DIRECTIONS
According to the forum thread on compiler options and loop optimization below, which call sets the OpenMP thread stacksize at runtime? Please give only its name.

READING TEXT
I agree that the only way you might get no message for a loop should be if it is completely optimized away, e.g. if the quantities it calculates are never used. If it is simply merged with other loops, you should still get a “fusion” message, along with an “empty” loop in the report consisting only of the LOOP BEGIN and LOOP END message.

It’s surprising that your code should run slower and take more memory with /Qxavx. This enables additional instructions and optimizations. Normally, you should use it if your processor supports the corresponding instruction set. Perhaps /Qxavx encourages the compiler to vectorize loops, that turn out to have very small trip counts at run time. Taking significantly more stack space is really very unusual.

Incidentally, you can set the OpenMP thread stacksize at runtime, if you choose, by a call to KMP_SET_STACKSIZE_S(). This lets you choose the thread stacksize according to the size of your private arrays. I don’t think there’s a penalty for setting the argument of /F to be very large, if you don’t ever actually use that memory. I tried setting it to 100GB (on my laptop with 4GB) and it didn’t make any difference.

Ah, the use of /Qopt-report:3 did the trick: the loop was not optimised at all. When I used /O3 in addition, the report showed that vectorisation was possible but probably not worth the effort. The report is definitely more detailed than with the (deprecated) /Qpar-report option - I used that one because I could not find the new one (or overlooked it). This should come in handy.

As for controlling affinity, I have not tried that yet, but it is good to know that you can influence the parallel calculation using such environment variables and runtime routines.

To see whether the busiest loops in my program can be parallellised - I have to take care of a loop dependency, but I have found a solution, I created a small subroutine that exhibits the sort of loops I am dealing with and the solution I have in mind:

! example.f90 --
!     Example of the type of loop and a solution to eliminate the loop dependencies
!
subroutine example( iq, amat )
    implicit none

    integer, dimension(:,:) :: iq
    real, dimension(:,:)    :: amat

    integer                 :: i, first, second

    do i = 1,size(iq,2)
        first  = iq(1,i)

AVAILABLE DATA

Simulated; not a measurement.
{"material": "ScIr3", "structure_type": "space group Pm-3m", "space_group": "Pm-3m (221)", "method": "Plane-wave PAW DFT, on a perfect, fully ordered crystal. r²SCAN, PBEsol and RPBE each relaxed it at 0 K within its space group, and searched its primitive cell for a lower electronic or magnetic state. Each keeps its own lattice. The main method is r²SCAN, whose lattice and moments any further method takes, with no such search. Spin–orbit coupling is left out unless it's named. Each film or square line is a flawless single crystal at 295 K, with the bulk's bands, and with walls that are assumed to scatter every electron diffusely. Grain boundaries, liners, surface states and confinement are left out, so the narrowest widths only show that model's limit. It's solved in the relaxation-time approximation, in which each state takes the transport time of the nearest patch of the Fermi surface in the bulk's full Boltzmann solution for scattering by phonons. A mean is over 192 evenly spread orientations, as for long grains in series.", "lab_check": "This model passed its lab check on elemental metals' films. With diffuse faces the main method differed from 16 measured rises in resistivity of thin single-crystal films, of 6 elemental metals and nearly all from one laboratory, by 39% on average (12 too low), where our limit for passing is 50%, and gave about half of the one magnet's. It differed from 12 less certain values by a factor of 1.5 on average. An earlier study of this model missed a stricter limit on more films. Lines are unchecked. No compound has a firm check.", "conventional_cell_by_method": {"r²SCAN": {"a_A": 3.9187}, "PBEsol": {"a_A": 3.8963}, "RPBE": {"a_A": 3.9646}}, "primitive_cell_in_r²SCAN": {"vectors_A": [[3.9187, 0.0, 0.0], [0.0, 3.9187, 0.0], [0.0, 0.0, 3.9187]], "fractional_sites": [["Sc", 0.0, 0.0, 0.0], ["Ir", 0.0, 0.5, 0.5], ["Ir", 0.5, 0.0, 0.5], ["Ir", 0.5, 0.5, 0.0]]}, "largest_difference_from_a_fuller_solution_on_the_Cartesian_axes_at_5_to_20_nm_percent": {"r²SCAN": 0.2, "PBEsol": 0.2, "RPBE": 0.1, "r²SCAN with spin–orbit coupling": 0.2}, "widths_nm": [2, 3, 4, 5, 7, 10, 15, 20, 30, 50], "mean_resistivity_uohm_cm": {"r²SCAN": {"bulk": 21.3, "film": [37.8, 32.6, 29.8, 28.1, 26.1, 24.6, 23.4, 22.8, 22.3, 21.9], "line": [54.3, 43.4, 37.9, 34.5, 30.7, 27.7, 25.5, 24.4, 23.3, 22.5]}, "PBEsol": {"bulk": 18.4, "film": [34.0, 29.1, 26.5, 24.9, 23.0, 21.5, 20.4, 19.9, 19.4, 19.0], "line": [49.8, 39.5, 34.2, 31.0, 27.3, 24.6, 22.4, 21.4, 20.3, 19.5]}, "RPBE": {"bulk": 23.0, "film": [39.7, 34.4, 31.6, 29.8, 27.8, 26.3, 25.1, 24.6, 24.0, 23.6], "line": [56.2, 45.3, 39.7, 36.3, 32.4, 29.5, 27.2, 26.1, 25.1, 24.2]}, "r²SCAN with spin–orbit coupling": {"bulk": 28.0, "film": [46.4, 40.4, 37.3, 35.4, 33.2, 31.5, 30.3, 29.7, 29.1, 28.6], "line": [64.5, 52.4, 46.2, 42.5, 38.2, 35.0, 32.5, 31.3, 30.2, 29.3]}}, "least_and_most_of_the_orientations_tried_in_r²SCAN_uohm_cm": {"film": {"5 nm": [26.5, 29.1], "10 nm": [23.8, 25.1], "20 nm": [22.5, 23.1]}, "line": {"5 nm": [32.9, 36.2], "10 nm": [27.0, 28.6], "20 nm": [24.1, 24.8]}}, "by_top_face_in_r²SCAN_uohm_cm": {"(001), with the current along [100]": {"film": {"5 nm": 29.1, "10 nm": 25.1, "20 nm": 23.1}, "line": {"5 nm": 36.1, "10 nm": 28.6, "20 nm": 24.8}}, "(001), with the current at right angles to [100]": {"film": {"5 nm": 29.1, "10 nm": 25.1, "20 nm": 23.1}, "line": {"5 nm": 36.1, "10 nm": 28.6, "20 nm": 24.8}}, "(110), with the current along [001]": {"film": {"5 nm": 28.6, "10 nm": 24.9, "20 nm": 23.0}, "line": {"5 nm": 36.2, "10 nm": 28.6, "20 nm": 24.8}}, "(110), with the current at right angles to [001]": {"film": {"5 nm": 26.5, "10 nm": 23.8, "20 nm": 22.5}, "line": {"5 nm": 34.1, "10 nm": 27.6, "20 nm": 24.3}}, "(111), with the current along [10-1]": {"film": {"5 nm": 27.7, "10 nm": 24.4, "20 nm": 22.7}, "line": {"5 nm": 34.4, "10 nm": 27.7, "20 nm": 24.4}}, "(111), with the current at right angles to [10-1]": {"film": {"5 nm": 27.7, "10 nm": 24.4, "20 nm": 22.7}, "line": {"5 nm": 34.3, "10 nm": 27.6, "20 nm": 24.3}}}, "mean_resistivity_of_a_10_nm_line": {"range_across_methods_as_percent_of_their_mean": 36.0, "over_copper's_in_the_same_functional": {"r²SCAN": 3.42, "PBEsol": 3.06, "RPBE": 3.4, "r²SCAN with spin–orbit coupling": 4.31}}, "mean_resistivity_of_a_5_nm_line": {"range_across_methods_as_percent_of_their_mean": 32.0, "over_copper's_in_the_same_functional": {"r²SCAN": 2.38, "PBEsol": 2.16, "RPBE": 2.35, "r²SCAN with spin–orbit coupling": 2.93}}, "run_times": ["r²SCAN relaxation of the crystal, with a search for lower electronic states, in the DFT code (4 atoms): 23 s on 32 vCPUs (AMD EPYC).", "PBEsol relaxation of the crystal, with a search for lower electronic states, in the DFT code (4 atoms): 14 s on 32 vCPUs (AMD EPYC).", "RPBE relaxation of the crystal, with a search for lower electronic states, in the DFT code (4 atoms): 27 s on 32 vCPUs (Intel Xeon).", "r²SCAN phonons and phonon-limited resistivity, in the DFT code (4 atoms): 891 s on 32 vCPUs (Intel Xeon).", "PBEsol phonons and phonon-limited resistivity, in the DFT code (4 atoms): 587 s on 32 vCPUs (Intel Xeon).", "RPBE phonons and phonon-limited resistivity, in the DFT code (4 atoms): 640 s on 32 vCPUs (Intel Xeon).", "r²SCAN with spin–orbit coupling phonons and phonon-limited resistivity, in the DFT code (4 atoms): 3,015 s on 32 vCPUs (Intel Xeon)."]}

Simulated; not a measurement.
{"formula": "TlSrBr2Cl", "space_group": "Cmcm", "property": "refractive index and optical absorption", "method": {"name": "r²SCAN+rVV10 by independent particles, moved to HSE06's gap, without excitons, local fields, phonons or spin–orbit coupling", "program": "dft", "known_error": "In our tests on 54 crystals with direct gaps over 1.2 eV, it missed the refractive index measured below the gap by 3% on average, while Abbe numbers were about a quarter too high, and absorption near the edge was often only half the measured."}, "notes": ["If p, d or f levels of Tl form a band edge, spin–orbit coupling mixes them, which can brighten a weak or forbidden transition, though not one that parity forbids, and can shrink the spread between polarisations.", "The onsets share the error of HSE06's gap. In our tests on ten halides of Tl or Pb, HSE06 without spin–orbit coupling missed the measured gap by 0.3 eV on average, either way.", "In our tests on five halides of Tl or Pb, HSE06's gap with the coupling was 0.4 to 1.0 eV narrower than the measured one.", "Coordinates of k are in the reciprocal axes of the conventional cell.", "The remaining notes are on the crystal's structure and ground state.", "Without spin–orbit coupling, the gap in r²SCAN+rVV10 of a halide of Tl or Pb is typically about 10% too narrow.", "With spin–orbit coupling a gap in r²SCAN+rVV10 is usually too narrow, so it needn't be nearer the real one than the gap without."], "caution": "Some of these results are doubtful; see the notes after them.", "values": {"refractive_index_at_long_wavelengths": 1.9, "electronic_permittivity": 3.6, "refractive_index_at_589_nm": 1.95, "refractive_index_at_589_nm_by_polarisation": {"along a": 1.96, "along b": 1.94, "along c": 1.95}, "birefringence_at_long_wavelengths": 0.017, "birefringence_at_589_nm": 0.019, "abbe_number": 26, "onset_of_direct_absorption_at_1_per_μm_eV": 4.98, "onset_above_band_gap_eV": 0.41, "onset_of_direct_absorption_at_10_per_μm_eV": 5.44, "direct_absorption_at_589_nm_per_μm": 0, "efficiency_of_an_ideal_solar_cell_0.5_μm_thick_by_direct_absorption_percent": 0.0}, "structure": {"cell": {"a": 4.438, "b": 14.143, "c": 10.546}, "sites": [["Tl", "4c", 0, 0.2637, 0.25], ["Sr", "4a", 0, 0, 0], ["Br", "8f", 0, 0.3591, 0.5567], ["Cl", "4c", 0, 0.9228, 0.25]], "relaxed_in": "r²SCAN+rVV10", "starting_structure": "a calculated one, made by putting other elements into a structure from the Materials Project or the Crystallography Open Database and relaxing it with the learned potential PET-OMat"}, "ground_state": {"method": "r²SCAN+rVV10", "program": "dft", "energy_above_hull_meV_per_atom": 51, "magnetic_order": "none"}, "notes_on_the_results": {"notes": ["Every transition is moved up by 0.53 eV, which makes the least direct gap 4.90 eV, as in HSE06. The band gap in HSE06 is 4.57 eV, and without phonons nothing is absorbed between the two.", "The transition across r²SCAN+rVV10's least direct gap, at a point near k = (0, 0.83, 0), is weak: its Kane energy 2|p|²/m is 0.22 eV, as a mean over polarisations (0.00 along a, 0.66 along b and 0.00 along c). The first transition at that point whose mean Kane energy is 1 eV or more lies 0.34 eV higher.", "Some polarisation reaches 1 per μm at 4.93 eV, and at 5.51 eV all of them do, a spread of 0.57 eV. By axis, it is first reached at 5.51 eV along a, 4.93 eV along b and 5.05 eV along c.", "Up to 12 eV, the mean ε₂, smoothed by 0.1 eV, has peaks of 7.7 at 6.6 eV and 3.7 at 9.9 eV.", "Spin–orbit coupling, which is left out, narrows the least direct gap by 0.22 eV, and may move the onsets by as much."]}, "run_times": {"this_property": ["HSE06 single point with band energies (10 atoms, 24 k-points, bands at 4 k-points): 18 s on 16 vCPUs (AMD EPYC).", "r²SCAN+rVV10 single point with independent-particle optics (10 atoms, 81 k-points, 112 bands, k·p interpolation between the k-points): 92 s on 4 vCPUs (Intel Xeon).", "r²SCAN+rVV10 single point with independent-particle optics (10 atoms, 81 k-points, 1 k-point for the optics, 38 empty bands): 41 s on 4 vCPUs (Intel Xeon).", "Together these used 14 vCPU-minutes."]}}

YOUR SOLUTION
KMP_SET_STACKSIZE_S()